CDE also provides an automatic interpret function if you subclass from BaseAutoParser. This interpret function relies upon all the names of the tags in the parse expressions being the same as the names of the fields in the model.

Finally, we need to tell ChemDataExtractor to parse the BoilingPoint model with the newly written parser. This can be done by setting the parsers associated with the BoilingPoint model:

BoilingPoint.parsers = [BpParser()]

alternatively, we could have this parser in addition to the default parsers:

BoilingPoint.parsers.append(BpParser())

Step 3: Testing the Parser

Now we can simply re-run the document through ChemDataExtractor:

>>> d = Document(
>>>     Heading(u'Synthesis of 2,4,6-trinitrotoluene (3a)'),
>>>     Paragraph(u'The procedure was followed to yield a pale yellow solid (b.p. 240 °C)')
>>>     )

>>> d.records.serialize()
[{'BoilingPoint': {'raw_value': '240',
                   'raw_units': '°C',
                    'compound': {'Compound': {'names': ['2,4,6-trinitrotoluene'], 'labels': ['3a'], 'roles': ['product']}}}}]

Of course, real world examples are much more complex than this, and a large amount of trial and error is needed to create good parsers. It should also be noted that in this example, the chemical label (‘3a’) is found using interdependency resolution between the heading and associated paragraph. In some cases you will need to put the chemical labels and names directly into the parser. Rules for chemical entity recognition can be found in chemdataextractor.parse.cem.py.

Table Parsers

ChemDataExtractor parses tables in a similar way. In chemdataextractor.parse.table.py you will find the logic for finding chemical relationships from tables. These parsers can be written very similarly to a sentence parser, but require the parser to be subclassed from BaseTableParser instead of BaseSentenceParser.
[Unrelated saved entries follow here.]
Relaxed structures: Fm-3m Rh(100) on C2/m Ga2O3(100)

5 cells of Rh(100) on 2 of Ga2O3(100), with [031] along [001]; the film is strained by +1.3% and −3.2% in the plane and +1.0% along its normal. The learned potential PET-MAD placed the film on the substrate, for up to three pairs of terminations. DFT then relaxed up to 6 Å on each side of the interface, with the rest of the substrate held and the rest of the film rigid, and the same atoms of each slab alone.

The interface (Ga32O48Rh35), relaxed in r2SCAN+rVV10:
115
Lattice="0 5.807 0 -6.0793 0 0 0 0 50.4" pbc="T T F"
O -4.562 1.219 7.494
O -1.522 1.219 7.494
O -4.56 4.522 7.513
O -1.52 4.522 7.513
Ga -3.042 5.777 7.771
Ga -0.002 5.777 7.771
Ga -4.56 2.866 8.372
Ga -1.52 2.866 8.372
O -3.04 2.854 9.434
O 0 2.854 9.434
O -3.04 5.8 9.662
O 0 5.8 9.662
Ga -4.559 5.769 10.677
Ga -1.52 5.769 10.677
Ga -3.042 2.958 11.383
Ga -0.002 2.958 11.383
O -4.561 4.153 11.518
O -1.522 4.153 11.518
O -4.561 1.573 11.587
O -1.521 1.573 11.587
O -3.04 2.749 13.406
O 0 2.749 13.406
O -3.04 0.141 13.494
O 0 0.141 13.494
Ga -4.559 1.353 13.574
Ga -1.52 1.353 13.574
Ga -3.04 4.341 14.382
Ga 0 4.341 14.382
O -4.559 4.299 15.421
O -1.52 4.299 15.421
O -4.559 1.485 15.504
O -1.52 1.485 15.504
Ga -3.04 1.442 16.543
Ga 0 1.442 16.543
Ga -4.559 4.431 17.351
Ga -1.52 4.431 17.351
O -3.04 5.643 17.431
O 0 5.643 17.431
O -3.04 3.035 17.519
O 0 3.035 17.519
O -4.559 4.206 19.347
O -1.52 4.206 19.347
O -4.559 1.599 19.435
O -1.52 1.599 19.435
Ga -3.04 2.811 19.515
Ga 0 2.811 19.515
Ga -4.559 5.799 20.323
Ga -1.52 5.799 20.323
O -3.04 2.943 21.446
O 0 2.943 21.446
O -3.04 5.756 21.362
O 0 5.756 21.362
Ga -4.559 2.9 22.485
Ga -1.52 2.9 22.485
Ga -3.04 0.081 23.292
Ga 0 0.081 23.292
O -4.559 1.293 23.372
O -1.52 1.293 23.372
O -4.559 4.492 23.46
O -1.52 4.492 23.46
O -6.075 5.667 25.286
O -3.041 5.668 25.286
O -6.076 3.045 25.364
O -3.042 3.047 25.369
Ga -4.559 4.258 25.441
Ga -1.519 4.254 25.439
Ga -6.071 1.448 26.27
Ga -3.045 1.448 26.272
O -4.559 1.43 27.325
O -1.517 1.43 27.299
O -1.517 4.387 27.35
O -4.559 4.387 27.359
Ga -3.035 4.34 28.379
Ga -0.001 4.389 28.382
Ga -1.519 1.46 29.234
O -0.039 0.173 29.332
Ga -4.557 1.46 29.284
O -2.998 2.737 29.296
O -3.051 0.078 29.388
O -6.06 2.831 29.364
Rh -5.73 3.746 31.537
Rh -3.317 5.003 31.529
Rh -0.837 0.31 31.554
Rh -2.125 2.629 31.569
Rh -4.524 1.47 31.771
Rh -2.66 0.89 33.457
Rh -0.306 2.053 33.456
Rh -3.899 3.261 33.457
Rh -1.482 4.378 33.459
Rh -5.144 5.492 33.463
Rh -0.868 0.31 35.361
Rh -4.524 1.472 35.361
Rh -2.098 2.634 35.36
Rh -5.744 3.786 35.359
Rh -3.301 4.965 35.358
Rh -2.699 0.891 37.278
Rh -0.268 2.053 37.278
Rh -3.915 3.214 37.278
Rh -1.483 4.375 37.278
Rh -5.131 5.537 37.278
Rh -0.873 0.31 39.191
Rh -4.521 1.472 39.191
Rh -2.089 2.633 39.191
Rh -5.737 3.795 39.191
Rh -3.305 4.956 39.191
Rh -2.696 0.89 41.096
Rh -0.265 2.051 41.096
Rh -3.912 3.213 41.096
Rh -1.48 4.374 41.096
Rh -5.128 5.535 41.096
Rh -0.869 0.309 42.93
Rh -4.517 1.471 42.93
Rh -2.085 2.632 42.93
Rh -5.733 3.793 42.93
Rh -3.301 4.955 42.93

The strained slab of Fm-3m Rh(100) alone (Rh35), relaxed in r2SCAN+rVV10:
35
Lattice="0 5.807 0 -6.0793 0 0 0 0 25.6" pbc="T T F"
Rh -0.863 0.331 7.148
Rh -4.512 1.492 7.147
Rh -2.08 2.653 7.147
Rh -5.727 3.815 7.148
Rh -3.296 4.976 7.147
Rh -2.691 0.911 8.983
Rh -0.26 2.073 8.984
Rh -3.907 3.234 8.984
Rh -1.475 4.396 8.983
Rh -5.123 5.557 8.984
Rh -0.87 0.332 10.892
Rh -4.517 1.493 10.891
Rh -2.085 2.655 10.892
Rh -5.733 3.816 10.892
Rh -3.301 4.978 10.891
Rh -2.693 0.913 12.801
Rh -0.262 2.074 12.801
Rh -3.909 3.236 12.801
Rh -1.478 4.397 12.801
Rh -5.125 5.558 12.801
Rh -0.867 0.332 14.713
Rh -4.515 1.493 14.713
Rh -2.083 2.655 14.713
Rh -5.731 3.816 14.713
Rh -3.299 4.977 14.713
Rh -2.69 0.911 16.619
Rh -0.259 2.073 16.619
Rh -3.906 3.234 16.619
Rh -1.475 4.396 16.619
Rh -5.122 5.557 16.619
Rh -0.863 0.331 18.453
Rh -4.511 1.492 18.453
Rh -2.079 2.653 18.453
Rh -5.727 3.815 18.453
Rh -3.295 4.976 18.453

Relaxed crystal structures

ErBi2O4Cl (P4/mmm), relaxed in r2SCAN+rVV10:
{"group": "P4/mmm", "cell": {"a": 3.831, "c": 8.857}, "sites": [["Er", "1a", 0, 0, 0], ["Bi", "2h", 0.5, 0.5, 0.279], ["O", "4i", 0, 0.5, 0.1526], ["Cl", "1b", 0, 0, 0.5]]}

BiPdO2Cl (P4mm), relaxed in r2SCAN+rVV10:
{"group": "P4mm", "cell": {"a": 3.921, "c": 6.183}, "sites": [["Bi", "1b", 0.5, 0.5, 0.796], ["O", "2c", 0.5, 0, -0.003], ["Pd", "1a", 0, 0, 0.0792], ["Cl", "1a", 0, 0, 0.5572]]}

BiPdO2Cl (I4mm), relaxed in r2SCAN+rVV10:
{"group": "I4mm", "cell": {"a": 3.929, "c": 10.595}, "sites": [["Bi", "2a", 0.5, 0.5, 0.89], ["O", "4b", 0.5, 0, 0.008], ["Pd", "2a", 0, 0, 0.0562], ["Cl", "2a", 0, 0, 0.7589]]}

BiCdO2Cl (Amm2), relaxed in r2SCAN+rVV10:
{"group": "Amm2", "cell": {"a": 4.074, "b": 3.741, "c": 12.31}, "sites": [["Bi", "2b", 0.5, 0.5, 0.912], ["O", "2b", 0.5, 0, 0.0097], ["O", "2a", 0, 0.5, 0.9856], ["Cd", "2a", 0, 0, 0.0904], ["Cl", "2a", 0, 0.5, 0.2469]]}

BiMgO2Cl (Amm2), relaxed in r2SCAN+rVV10:
{"group": "Amm2", "cell": {"a": 4.013, "b": 3.574, "c": 11.778}, "sites": [["Bi", "2b", 0.5, 0.5, 0.9167], ["O", "2b", 0.5, 0, 0.0286], ["O", "2a", 0, 0.5, -0.0043], ["Mg", "2a", 0, 0, 0.0806], ["Cl", "2a", 0, 0.5, 0.2475]]}

CaBiO2Cl (Amm2), relaxed in r2SCAN+rVV10:
{"group": "Amm2", "cell": {"a": 4.049, "b": 3.824, "c": 12.57}, "sites": [["Bi", "2b", 0.5, 0.5, 0.919], ["O", "2b", 0.5, 0, 0.0105], ["O", "2a", 0, 0.5, 0.9943], ["Ca", "2a", 0, 0, 0.0928], ["Cl", "2a", 0, 0.5, 0.259]]}

Relaxed structures: Si3N4

In Si3N4, one N atom in 16 (site 4 of 4) was replaced by C, O or S. All runs used one cell of 28 atoms, in which the atoms and the lattice relaxed.

C substituting for N (site 4 of 4) in Si3N4 (P31c), 1 in 16, spin-polarized, relaxed in PBEsol (GPAW):
{"group": "P3", "cell": {"a": 7.831, "c": 5.654}, "sites": [["C", "1b", "1/3", "2/3", 0.3629], ["N", "1a", 0, 0, 0.0086], ["N", "1a", 0, 0, 0.5109], ["N", "1c", "2/3", "1/3", 0.866], ["N", "3d", 0.0439, 0.6558, 0.0313], ["N", "3d", 0.3185, 0.0009, 0.7634], ["N", "3d", 0.3187, 0.0057, 0.2598], ["N", "3d", 0.3936, 0.3416, 0.5332], ["Si", "3d", 0.072, 0.5641, 0.3045], ["Si", "3d", 0.0856, 0.253, 0.0112], ["Si", "3d", 0.2532, 0.0852, 0.5111], ["Si", "3d", 0.5132, 0.4296, 0.8054]]}

O substituting for N (site 4 of 4) in Si3N4 (P31c), 1 in 16, relaxed in PBEsol (GPAW):
{"group": "P3", "cell": {"a": 7.823, "c": 5.652}, "sites": [["N", "1a", 0, 0, 0.0101], ["N", "1a", 0, 0, 0.5104], ["N", "1c", "2/3", "1/3", 0.8588], ["N", "3d", 0.0068, 0.3208, 0.2671], ["N", "3d", 0.0463, 0.6553, 0.031], ["N", "3d", 0.3188, 0.003, 0.7649], ["N", "3d", 0.3867, 0.3453, 0.5338], ["O", "1b", "1/3", "2/3", 0.3536], ["Si", "3d", 0.0721, 0.5661, 0.301], ["Si", "3d", 0.0865, 0.2518, 0.011], ["Si", "3d", 0.2511, 0.0865, 0.5123], ["Si", "3d", 0.513, 0.4307, 0.804]]}

S substituting for N (site 4 of 4) in Si3N4 (P31c), 1 in 16, spin-polarized, relaxed in PBEsol (GPAW):
{"group": "P3", "cell": {"a": 7.871, "c": 5.689}, "sites": [["N", "1b", "1/3", "2/3", 0.4943], ["N", "1b", "1/3", "2/3", 0.9958], ["N", "1c", "2/3", "1/3", 0.1272], ["N", "3d", 0.0141, 0.3475, 0.2382], ["N", "3d", 0.0167, 0.3497, 0.7438], ["N", "3d", 0.2906, 0.2798, 0.9756], ["N", "3d", 0.402, 0.3333, 0.473], ["S", "1a", 0, 0, 0.5239], ["Si", "3d", 0.0813, 0.4941, 0.4909], ["Si", "3d", 0.1668, 0.4138, 0.9937], ["Si", "3d", 0.2799, 0.1726, 0.7028], ["Si", "3d", 0.4201, 0.2391, 0.199]]}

However, due to the relatively uniform nature of tables and TableDataExtractor’s powerful table normalisation facilities, the automatically generated parser for tables tend to perform very well, with precisions of over 90% for tables often being achievable by choosing the right parse expressions and setting the required, contextual and binding properties appropriately.

ChemDataExtractor REST API

A web service for programmatically uploading documents to be processed using ChemDataExtractor on our servers.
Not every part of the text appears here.